Here's another interesting bike that Bonhams flogged on 6th February at its Les Grandes Marques du Monde au Grand Palais sale. It's rare, it's quirky, it's oh-so-very-French, and it puts us in mind of something they might have used in the cult 1960s psychedelic sci-fi movie, Barbarella.

 

 

It's a 1930 MGC Grand Sport Type N3, built by Marcel Guiguet, a man who clearly had a passion for aluminium and a taste for the unorthodox. That perhaps explains why he had the fuel tank, the oil tank and the top frame tube cast in the most abundant metal on earth.

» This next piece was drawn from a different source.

DFT results

We ran HSE06 on In3Ga4P6As (R3m) and found that its calculated min. direct gap is 1.563 eV. We ran r2SCAN on MoP2 (molybdenum diphosphide) (Cmc21) (P = 12 GPa) and found that its calculated bandgap is 0.00 eV. Measurements on MoP2 (orthorhombic Cmc21) at ambient pressure find a band gap of 0 eV (metallic, no gap). When Cd2Mg2S3Se (Pmm2) is calculated with MACE-MPA-0 (machine-learned potential), the enthalpy of formation is -1.00 eV/atom. We ran r2SCAN on CrCuRbTe2 (I-4m2) and found that its D_calc is 5.283 g/cm³, its mean nearest-neighbor separation is 2.913 Å, its lattice parameter a is 4.338 Å, its c-axis lattice parameter is 15.24 Å and its ⟨d⟩ from the Cr site to its 8 NNs is 2.882 Å. When Hf2Ti4NiSb (Pm) (+1.6% biaxial strain in the (100) plane, other dimensions held) is calculated with HSE12s, the N(E) within ~0.2 eV of E_F is 0.758 states/eV per atom, the energy difference ΔE with respect to the unstrained lattice is 8.151 meV atom⁻¹ and the average in-plane stress (σ_xx + σ_yy)/2 (tensile > 0) is 4.368 GPa. When CuGaTe2 (copper gallium ditelluride) (Pm) (+0.8% (001) biaxial strain) is calculated with r²SCAN+D3(BJ), the lattice parameter a is 4.182 Å, the unit-cell parameter b is 4.153 Å, the c-axis lattice parameter is 6.022 Å, the D_calc is 6.171 g/cm³, the mean nearest-neighbor separation is 2.637 Å and the shortest Ga nearest-neighbour distance is 2.632 Å. Experimentally, unstrained CuGaTe2 (chalcopyrite, I-42d) has a density of 5.99 g/cm³. We ran PBEsol on Ni2CeP2 (I4/mmm) ((100) biaxial strain, ε_∥ = +1.6%, ε_⊥ = 0) (remark: doubtful: the average over energy may be far from the value at the Fermi level itself, and can even change the other way) and found that its N(E) within ~0.2 eV of E_F is 1.161 states/eV per atom. We ran CHGNet 0.3.0 (machine-learned potential) on K4HgP2 (R-3m) and found that its cell volume per atom is 35.8 A^3/atom. When K4HgP2 (R-3m) is measured, the volume is 35.78 Å³/atom (diffraction). We ran r²SCAN+D3(BJ) on GeP (germanium monophosphide) (P-3m1) (remark: doubtful: it relaxed to a cell whose proportions differ from the given one's by over 8%) and found that its isotropic shear modulus μ (Hill approximation) is 28.64 GPa, its E_Hill is 68.29 GPa, its elastic tensor component C11 is 163.8 GPa, its elastic tensor component C12 is 33.22 GPa, its elastic tensor component C13 is 17.00 GPa and its elastic tensor component C33 is 20.54 GPa. When Hg4Mg3Se2Te5 (R3m) (P = 2 GPa) is calculated with HSE06, the calculated min. direct gap is 0.664 eV. When ZnCd2MgTe4 (P3m1) is calculated with PBEsol, the cell volume per atom is 32.4 A^3/atom. We ran PBEsol on HgCN2 (R-3m) and found that its cell volume per atom is 13.9 A^3/atom. Measurements on HgCN2 (P21/c) find a volume of 15.25 Å³/atom (diffraction). When InLiC (P63/mmc) is calculated with PBEsol, the cell volume per atom is 14.7 A^3/atom. We ran PET-MAD-S 1.6 (machine-learned potential) on Si3GeC4 (Cm) (Cm order with 38% unlike pairs) and found that its cell volume per atom is 10.7 A^3/atom. We ran PBEsol+SOC on TiCaF5 (C2/c) and found that its net spin moment is 0.14 μB per atom. When Co3Nb2Ge (P63/mmc) is calculated with BEEF-vdW (remark: doubtful: it includes the strain energy of another functional's geometry), the enthalpy of formation is -0.27 eV/atom. We ran rSCAN on Al4CuCo2Mo (R-3m) and found that its calculated bandgap is 0.00 eV. When CdCu2GeSe2Te2 (C2) ((010) biaxial strain, ε_∥ = -2.4%, ε_⊥ = 0) is calculated with r2SCAN, the calculated bandgap is 0.27 eV. When AlB2-type CrB2 (P6/mmm) (-1% biaxial strain in the (0001) plane) is calculated with LDA, the net spin moment is 0.13 μB per atom. We ran r²SCAN+D3(BJ) on ZrTaTi2V2Ru2 (P-4m2) and found that its enthalpy of formation is -0.35 eV/atom. When GaIr2Fe4Ge (P-4m2) is calculated with r2SCAN, the elastic tensor component C13 is 191.5 GPa, the elastic tensor component C33 is 223.7 GPa, the elastic tensor component C44 is 121.1 GPa, the highest spin magnetic moment among all atomic sites is 3.001 Bohr magnetons, the isotropic Poisson ratio (VRH) is 0.370 and the aggregate compressional wave velocity V_P is 4.817 km s⁻¹. We ran HSE06 on CoCdF5 (Immm) (ferromagnetic configuration) and found that its calculated bandgap is 3.40 eV. We ran RPA@PBEsol on CrHfCN (Imma) (remark: doubtful: it includes the strain energy of another functional's geometry) and found that its relative energy vs. I-4m2 ordering is -5.890 meV atom⁻¹. We ran SCAN+rVV10 on SnZr4S10 (C2/m) and found that its electron effective mass is 0.65 m₀.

He also cast some more ally for the lower frame section, and in between this lightweight mechanical sandwich he installed a 350cc JAP OHV single and a 3-speed (hand change) Burman gearbox.

 

 

Being aluminium, and being cutting edge technology, the structure was riddled with problems leading to stress cracks, cavities and porosity, and most of the production motorcycles soon fell into disrepair, and were cannibalised, and scrapped and probably recycled into Renaults.

 

But the audacious machine has more than a little of that famous je ne sais quoi, and the Guggenheim Museum saw fit to display it at its 1998 'Art of the Motorcycle' exhibition.

 

 

 

 

 

The MGC was first registered in 1930. Documentation traces it to the French Département of Isère where the factory was located, and then relocates it on 9th January 1941 in the Département of Aveyron".

 

If you believe the rumour, the bike (images by Bonhams) was won in a poker game from either Marcel Guiguet himself, or Emmanuel Mesly, an MGC factory engineer. Sounds like one of those stories that you naturally want to believe, so we believe it.

 

Unridden since 1950, this almost steampunkish barn find was sold "as found" and is said to be ripe for restoration. But why anyone would want to do that to this amazing time capsule is beyond us.